■ **WORK TO COMPLETE**
Your task is to copy the lines of the data below from the line holding "monoclinic Mg₂Sn₂As₃P; C2;" through the line holding "Sr2CaPd4Sb3; P-4m2; (112)", inclusive, exactly and with nothing added.
:: DATASET ENTRIES
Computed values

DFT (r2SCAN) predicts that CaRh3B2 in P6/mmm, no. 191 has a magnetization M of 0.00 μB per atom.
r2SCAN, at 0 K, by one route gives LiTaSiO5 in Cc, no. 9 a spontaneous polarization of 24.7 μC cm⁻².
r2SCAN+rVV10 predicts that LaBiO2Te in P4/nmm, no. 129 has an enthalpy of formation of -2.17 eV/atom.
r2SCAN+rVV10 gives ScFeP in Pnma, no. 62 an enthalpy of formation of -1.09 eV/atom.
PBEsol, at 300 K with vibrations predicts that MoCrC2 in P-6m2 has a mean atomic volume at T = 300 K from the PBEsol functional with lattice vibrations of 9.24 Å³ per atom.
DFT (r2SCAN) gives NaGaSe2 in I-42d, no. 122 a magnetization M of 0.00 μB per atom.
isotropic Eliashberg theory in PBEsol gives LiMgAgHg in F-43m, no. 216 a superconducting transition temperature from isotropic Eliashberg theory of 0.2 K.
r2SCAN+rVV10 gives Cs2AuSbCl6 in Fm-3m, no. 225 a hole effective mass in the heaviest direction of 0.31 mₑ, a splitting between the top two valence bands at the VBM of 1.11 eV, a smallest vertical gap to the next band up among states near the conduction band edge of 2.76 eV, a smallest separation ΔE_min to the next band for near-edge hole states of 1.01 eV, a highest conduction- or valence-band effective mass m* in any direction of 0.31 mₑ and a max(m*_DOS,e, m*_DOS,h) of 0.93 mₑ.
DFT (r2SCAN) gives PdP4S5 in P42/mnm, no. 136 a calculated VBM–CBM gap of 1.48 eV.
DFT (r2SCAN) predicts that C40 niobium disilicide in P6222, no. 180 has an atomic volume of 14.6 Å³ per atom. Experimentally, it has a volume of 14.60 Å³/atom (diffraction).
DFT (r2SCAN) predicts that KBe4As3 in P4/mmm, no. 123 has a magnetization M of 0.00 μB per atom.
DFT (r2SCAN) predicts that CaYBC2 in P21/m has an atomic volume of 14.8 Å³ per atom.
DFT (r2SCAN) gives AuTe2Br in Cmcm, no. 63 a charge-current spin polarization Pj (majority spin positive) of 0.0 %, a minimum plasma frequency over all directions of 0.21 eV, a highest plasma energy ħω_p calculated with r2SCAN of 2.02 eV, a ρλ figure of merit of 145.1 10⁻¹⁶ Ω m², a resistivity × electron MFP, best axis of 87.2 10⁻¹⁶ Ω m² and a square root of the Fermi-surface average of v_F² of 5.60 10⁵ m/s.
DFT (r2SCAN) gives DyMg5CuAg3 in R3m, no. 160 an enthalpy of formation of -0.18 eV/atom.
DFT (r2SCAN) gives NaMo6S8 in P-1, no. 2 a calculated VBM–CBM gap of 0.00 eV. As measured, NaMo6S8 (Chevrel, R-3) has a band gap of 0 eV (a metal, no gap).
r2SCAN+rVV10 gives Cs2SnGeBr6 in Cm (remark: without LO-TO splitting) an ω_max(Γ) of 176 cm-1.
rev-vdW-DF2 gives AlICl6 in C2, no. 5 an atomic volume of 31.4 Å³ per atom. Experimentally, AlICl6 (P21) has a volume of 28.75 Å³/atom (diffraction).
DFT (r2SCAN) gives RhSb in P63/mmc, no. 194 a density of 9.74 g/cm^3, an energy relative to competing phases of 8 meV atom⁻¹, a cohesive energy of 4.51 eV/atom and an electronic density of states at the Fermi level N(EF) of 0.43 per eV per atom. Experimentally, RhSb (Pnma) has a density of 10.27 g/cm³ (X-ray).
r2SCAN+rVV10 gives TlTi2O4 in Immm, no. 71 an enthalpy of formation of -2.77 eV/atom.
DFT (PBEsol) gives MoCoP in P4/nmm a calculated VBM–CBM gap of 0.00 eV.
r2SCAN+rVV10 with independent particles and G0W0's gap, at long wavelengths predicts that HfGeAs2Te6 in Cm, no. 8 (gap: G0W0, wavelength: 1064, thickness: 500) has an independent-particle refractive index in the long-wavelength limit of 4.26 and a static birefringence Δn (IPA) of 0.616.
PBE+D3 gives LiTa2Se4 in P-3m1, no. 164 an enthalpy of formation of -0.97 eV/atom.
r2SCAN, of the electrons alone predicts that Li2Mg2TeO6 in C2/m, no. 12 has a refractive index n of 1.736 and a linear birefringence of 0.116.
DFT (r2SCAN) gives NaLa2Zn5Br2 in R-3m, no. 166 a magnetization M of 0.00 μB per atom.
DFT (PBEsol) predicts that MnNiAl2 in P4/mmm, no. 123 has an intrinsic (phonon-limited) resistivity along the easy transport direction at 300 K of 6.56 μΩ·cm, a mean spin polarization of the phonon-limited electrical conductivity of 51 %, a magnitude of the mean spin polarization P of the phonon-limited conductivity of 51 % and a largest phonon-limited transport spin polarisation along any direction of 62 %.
::::
:: DATASET ENTRIES
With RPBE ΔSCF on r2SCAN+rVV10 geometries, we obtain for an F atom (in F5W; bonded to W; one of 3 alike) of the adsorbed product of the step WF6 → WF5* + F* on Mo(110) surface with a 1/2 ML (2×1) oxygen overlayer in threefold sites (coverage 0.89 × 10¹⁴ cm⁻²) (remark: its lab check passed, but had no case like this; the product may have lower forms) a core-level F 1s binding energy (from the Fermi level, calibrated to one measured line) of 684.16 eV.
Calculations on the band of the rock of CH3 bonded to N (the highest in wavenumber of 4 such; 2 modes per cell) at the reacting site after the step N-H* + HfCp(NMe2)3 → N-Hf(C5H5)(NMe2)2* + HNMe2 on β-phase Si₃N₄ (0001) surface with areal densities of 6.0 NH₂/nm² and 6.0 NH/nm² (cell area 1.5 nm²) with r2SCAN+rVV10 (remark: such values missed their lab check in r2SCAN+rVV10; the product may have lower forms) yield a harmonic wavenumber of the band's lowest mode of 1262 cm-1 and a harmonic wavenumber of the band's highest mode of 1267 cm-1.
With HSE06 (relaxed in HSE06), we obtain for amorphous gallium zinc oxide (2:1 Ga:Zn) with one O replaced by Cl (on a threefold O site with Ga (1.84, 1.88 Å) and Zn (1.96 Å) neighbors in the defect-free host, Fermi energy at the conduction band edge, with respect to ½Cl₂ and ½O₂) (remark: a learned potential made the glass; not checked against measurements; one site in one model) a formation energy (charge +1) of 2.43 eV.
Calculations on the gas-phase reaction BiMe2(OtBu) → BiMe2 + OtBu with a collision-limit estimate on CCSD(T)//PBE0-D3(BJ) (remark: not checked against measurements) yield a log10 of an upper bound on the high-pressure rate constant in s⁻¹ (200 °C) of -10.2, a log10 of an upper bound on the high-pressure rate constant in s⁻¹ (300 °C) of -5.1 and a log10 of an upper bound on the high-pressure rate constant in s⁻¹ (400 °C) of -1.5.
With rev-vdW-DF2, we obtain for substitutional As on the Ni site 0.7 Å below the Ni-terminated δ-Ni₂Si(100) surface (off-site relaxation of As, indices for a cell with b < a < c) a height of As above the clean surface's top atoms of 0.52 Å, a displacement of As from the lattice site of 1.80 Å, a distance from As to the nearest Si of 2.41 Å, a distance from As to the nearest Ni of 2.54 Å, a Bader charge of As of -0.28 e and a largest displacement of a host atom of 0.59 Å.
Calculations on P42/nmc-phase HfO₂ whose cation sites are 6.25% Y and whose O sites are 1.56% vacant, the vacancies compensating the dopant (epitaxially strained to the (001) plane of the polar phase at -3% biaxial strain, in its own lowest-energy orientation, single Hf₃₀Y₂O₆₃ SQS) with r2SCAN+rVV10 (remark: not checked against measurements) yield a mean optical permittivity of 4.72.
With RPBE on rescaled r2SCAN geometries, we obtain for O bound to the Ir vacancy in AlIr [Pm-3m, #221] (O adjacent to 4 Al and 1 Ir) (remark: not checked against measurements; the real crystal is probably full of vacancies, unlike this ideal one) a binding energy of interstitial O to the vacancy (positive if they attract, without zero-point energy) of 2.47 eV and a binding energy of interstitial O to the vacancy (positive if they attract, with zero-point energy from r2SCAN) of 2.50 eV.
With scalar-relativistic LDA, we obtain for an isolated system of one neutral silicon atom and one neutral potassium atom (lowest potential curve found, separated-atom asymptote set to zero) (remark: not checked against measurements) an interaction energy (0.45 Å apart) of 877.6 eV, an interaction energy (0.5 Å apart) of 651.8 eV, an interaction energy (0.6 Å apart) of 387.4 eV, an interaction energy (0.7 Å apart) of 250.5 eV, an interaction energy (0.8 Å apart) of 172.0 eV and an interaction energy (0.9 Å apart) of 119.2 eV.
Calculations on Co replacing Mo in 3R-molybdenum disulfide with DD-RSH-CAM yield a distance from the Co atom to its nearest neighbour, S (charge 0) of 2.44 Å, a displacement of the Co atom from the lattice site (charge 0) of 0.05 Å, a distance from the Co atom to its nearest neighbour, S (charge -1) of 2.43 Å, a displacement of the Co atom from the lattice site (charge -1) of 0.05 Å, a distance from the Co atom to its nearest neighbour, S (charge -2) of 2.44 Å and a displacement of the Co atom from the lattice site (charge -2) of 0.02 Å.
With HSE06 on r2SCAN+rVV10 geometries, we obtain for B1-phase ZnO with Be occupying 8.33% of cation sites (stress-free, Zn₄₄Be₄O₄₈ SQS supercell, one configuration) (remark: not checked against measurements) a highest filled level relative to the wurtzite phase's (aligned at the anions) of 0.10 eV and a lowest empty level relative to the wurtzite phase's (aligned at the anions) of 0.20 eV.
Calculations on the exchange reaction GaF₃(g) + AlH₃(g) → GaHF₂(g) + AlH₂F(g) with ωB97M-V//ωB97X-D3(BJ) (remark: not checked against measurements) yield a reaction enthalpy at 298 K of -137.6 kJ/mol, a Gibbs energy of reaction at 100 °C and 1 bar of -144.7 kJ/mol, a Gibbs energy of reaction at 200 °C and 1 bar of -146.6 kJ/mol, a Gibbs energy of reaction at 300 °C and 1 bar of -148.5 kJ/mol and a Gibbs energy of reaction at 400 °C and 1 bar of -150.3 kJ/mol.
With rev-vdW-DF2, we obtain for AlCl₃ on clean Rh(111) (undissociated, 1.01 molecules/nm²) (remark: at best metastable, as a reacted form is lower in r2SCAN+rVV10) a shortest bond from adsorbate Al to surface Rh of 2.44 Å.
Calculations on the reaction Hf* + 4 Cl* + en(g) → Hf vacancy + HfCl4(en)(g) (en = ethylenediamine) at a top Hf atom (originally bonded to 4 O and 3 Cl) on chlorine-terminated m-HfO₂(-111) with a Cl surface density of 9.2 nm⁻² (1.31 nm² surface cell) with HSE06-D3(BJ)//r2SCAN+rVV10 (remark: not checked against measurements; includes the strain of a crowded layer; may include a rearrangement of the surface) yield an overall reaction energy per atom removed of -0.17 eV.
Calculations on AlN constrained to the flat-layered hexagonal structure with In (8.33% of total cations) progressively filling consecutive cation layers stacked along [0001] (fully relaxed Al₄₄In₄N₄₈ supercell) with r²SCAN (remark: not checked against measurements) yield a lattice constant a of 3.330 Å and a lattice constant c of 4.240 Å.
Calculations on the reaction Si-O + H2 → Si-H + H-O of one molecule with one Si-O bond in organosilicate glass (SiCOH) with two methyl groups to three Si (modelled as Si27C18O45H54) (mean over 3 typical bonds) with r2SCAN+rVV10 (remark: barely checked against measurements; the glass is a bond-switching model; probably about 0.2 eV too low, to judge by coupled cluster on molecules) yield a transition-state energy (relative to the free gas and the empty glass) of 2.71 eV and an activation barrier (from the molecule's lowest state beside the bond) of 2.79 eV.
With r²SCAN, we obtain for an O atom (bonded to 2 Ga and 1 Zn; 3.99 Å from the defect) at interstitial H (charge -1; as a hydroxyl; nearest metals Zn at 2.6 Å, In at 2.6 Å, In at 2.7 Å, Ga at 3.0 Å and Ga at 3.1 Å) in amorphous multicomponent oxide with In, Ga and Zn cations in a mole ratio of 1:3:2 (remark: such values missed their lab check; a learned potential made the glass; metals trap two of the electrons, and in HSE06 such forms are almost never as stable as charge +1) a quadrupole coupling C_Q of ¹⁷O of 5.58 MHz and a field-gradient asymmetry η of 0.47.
::::
:: DATASET ENTRIES
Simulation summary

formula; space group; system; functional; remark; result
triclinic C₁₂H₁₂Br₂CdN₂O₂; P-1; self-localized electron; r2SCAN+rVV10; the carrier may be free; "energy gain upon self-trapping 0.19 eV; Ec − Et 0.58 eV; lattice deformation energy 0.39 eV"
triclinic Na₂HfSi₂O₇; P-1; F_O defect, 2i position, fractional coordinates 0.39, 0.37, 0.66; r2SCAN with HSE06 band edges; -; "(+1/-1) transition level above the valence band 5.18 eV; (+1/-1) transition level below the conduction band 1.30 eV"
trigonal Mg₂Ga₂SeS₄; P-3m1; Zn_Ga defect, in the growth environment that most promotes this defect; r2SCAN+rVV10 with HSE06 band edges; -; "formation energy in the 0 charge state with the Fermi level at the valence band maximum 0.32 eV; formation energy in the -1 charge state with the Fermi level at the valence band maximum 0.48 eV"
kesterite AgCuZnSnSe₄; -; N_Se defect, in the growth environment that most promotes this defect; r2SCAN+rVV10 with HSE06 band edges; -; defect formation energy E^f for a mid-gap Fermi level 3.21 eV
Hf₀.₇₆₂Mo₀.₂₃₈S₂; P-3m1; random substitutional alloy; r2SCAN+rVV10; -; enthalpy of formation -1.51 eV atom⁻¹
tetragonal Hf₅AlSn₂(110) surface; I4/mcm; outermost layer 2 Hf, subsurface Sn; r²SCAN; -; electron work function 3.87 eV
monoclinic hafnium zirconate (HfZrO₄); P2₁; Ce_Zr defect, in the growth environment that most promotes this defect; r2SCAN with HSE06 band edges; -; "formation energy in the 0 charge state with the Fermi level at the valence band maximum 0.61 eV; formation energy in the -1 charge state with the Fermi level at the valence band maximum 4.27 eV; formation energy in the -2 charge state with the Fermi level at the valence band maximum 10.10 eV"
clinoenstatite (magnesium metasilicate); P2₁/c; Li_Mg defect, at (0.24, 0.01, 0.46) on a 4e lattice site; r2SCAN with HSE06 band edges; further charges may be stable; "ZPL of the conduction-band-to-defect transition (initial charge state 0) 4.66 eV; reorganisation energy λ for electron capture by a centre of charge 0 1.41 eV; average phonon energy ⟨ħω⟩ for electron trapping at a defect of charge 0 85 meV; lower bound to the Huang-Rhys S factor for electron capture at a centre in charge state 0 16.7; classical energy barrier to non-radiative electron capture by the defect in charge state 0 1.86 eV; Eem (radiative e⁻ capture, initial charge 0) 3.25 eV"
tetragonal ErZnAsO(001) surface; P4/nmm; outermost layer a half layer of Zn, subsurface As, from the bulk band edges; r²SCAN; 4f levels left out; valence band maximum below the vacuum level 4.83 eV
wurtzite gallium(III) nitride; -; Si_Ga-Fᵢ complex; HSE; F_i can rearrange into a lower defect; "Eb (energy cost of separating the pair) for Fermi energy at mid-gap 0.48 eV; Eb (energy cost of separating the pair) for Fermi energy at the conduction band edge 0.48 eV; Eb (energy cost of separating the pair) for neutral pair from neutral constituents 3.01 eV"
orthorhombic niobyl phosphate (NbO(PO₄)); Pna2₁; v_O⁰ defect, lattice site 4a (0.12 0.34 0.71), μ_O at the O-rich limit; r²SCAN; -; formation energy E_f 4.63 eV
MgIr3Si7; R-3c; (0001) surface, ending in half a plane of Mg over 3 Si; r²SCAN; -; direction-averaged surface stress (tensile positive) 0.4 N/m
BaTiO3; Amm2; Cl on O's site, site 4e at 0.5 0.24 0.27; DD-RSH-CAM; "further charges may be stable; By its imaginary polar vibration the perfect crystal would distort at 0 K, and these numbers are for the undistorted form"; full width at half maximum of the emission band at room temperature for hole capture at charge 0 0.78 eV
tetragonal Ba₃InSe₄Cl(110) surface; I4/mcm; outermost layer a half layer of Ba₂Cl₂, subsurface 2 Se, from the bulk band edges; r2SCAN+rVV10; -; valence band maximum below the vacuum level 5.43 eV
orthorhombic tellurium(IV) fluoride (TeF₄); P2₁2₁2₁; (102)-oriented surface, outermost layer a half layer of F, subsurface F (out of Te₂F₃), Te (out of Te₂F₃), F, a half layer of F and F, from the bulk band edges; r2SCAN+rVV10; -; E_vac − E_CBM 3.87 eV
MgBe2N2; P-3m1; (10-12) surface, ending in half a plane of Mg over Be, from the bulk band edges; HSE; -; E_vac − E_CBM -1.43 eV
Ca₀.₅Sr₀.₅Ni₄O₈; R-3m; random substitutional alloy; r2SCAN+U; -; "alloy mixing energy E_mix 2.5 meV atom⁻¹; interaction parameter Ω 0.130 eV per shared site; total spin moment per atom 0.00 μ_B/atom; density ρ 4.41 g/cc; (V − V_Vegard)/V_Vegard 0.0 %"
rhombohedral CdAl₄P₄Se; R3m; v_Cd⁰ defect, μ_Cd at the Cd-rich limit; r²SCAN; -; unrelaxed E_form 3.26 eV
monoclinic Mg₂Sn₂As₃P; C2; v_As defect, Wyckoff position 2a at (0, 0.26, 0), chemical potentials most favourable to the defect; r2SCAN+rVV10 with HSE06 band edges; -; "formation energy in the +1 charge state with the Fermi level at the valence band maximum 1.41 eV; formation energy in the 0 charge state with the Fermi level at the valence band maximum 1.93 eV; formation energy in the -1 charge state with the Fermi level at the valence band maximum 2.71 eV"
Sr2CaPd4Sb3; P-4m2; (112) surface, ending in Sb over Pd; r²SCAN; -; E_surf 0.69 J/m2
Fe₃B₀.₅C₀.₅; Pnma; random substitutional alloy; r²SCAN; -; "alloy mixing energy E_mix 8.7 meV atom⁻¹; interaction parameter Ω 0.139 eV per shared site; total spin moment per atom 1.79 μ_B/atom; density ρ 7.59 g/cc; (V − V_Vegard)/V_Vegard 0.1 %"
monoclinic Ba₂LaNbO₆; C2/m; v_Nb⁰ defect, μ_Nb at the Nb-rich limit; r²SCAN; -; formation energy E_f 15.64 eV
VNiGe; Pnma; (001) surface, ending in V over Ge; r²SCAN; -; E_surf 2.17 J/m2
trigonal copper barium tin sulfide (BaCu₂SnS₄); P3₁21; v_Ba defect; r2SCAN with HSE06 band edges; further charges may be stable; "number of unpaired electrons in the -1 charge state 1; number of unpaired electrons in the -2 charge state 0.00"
::::
■ **EXERCISE SOLUTION**
monoclinic Mg₂Sn₂As₃P; C2; v_As defect, Wyckoff position 2a at (0, 0.26, 0), chemical potentials most favourable to the defect; r2SCAN+rVV10 with HSE06 band edges; -; "formation energy in the +1 charge state with the Fermi level at the valence band maximum 1.41 eV; formation energy in the 0 charge state with the Fermi level at the valence band maximum 1.93 eV; formation energy in the -1 charge state with the Fermi level at the valence band maximum 2.71 eV"
Sr2CaPd4Sb3; P-4m2; (112) surface, ending in Sb over Pd; r²SCAN; -; E_surf 0.69 J/m2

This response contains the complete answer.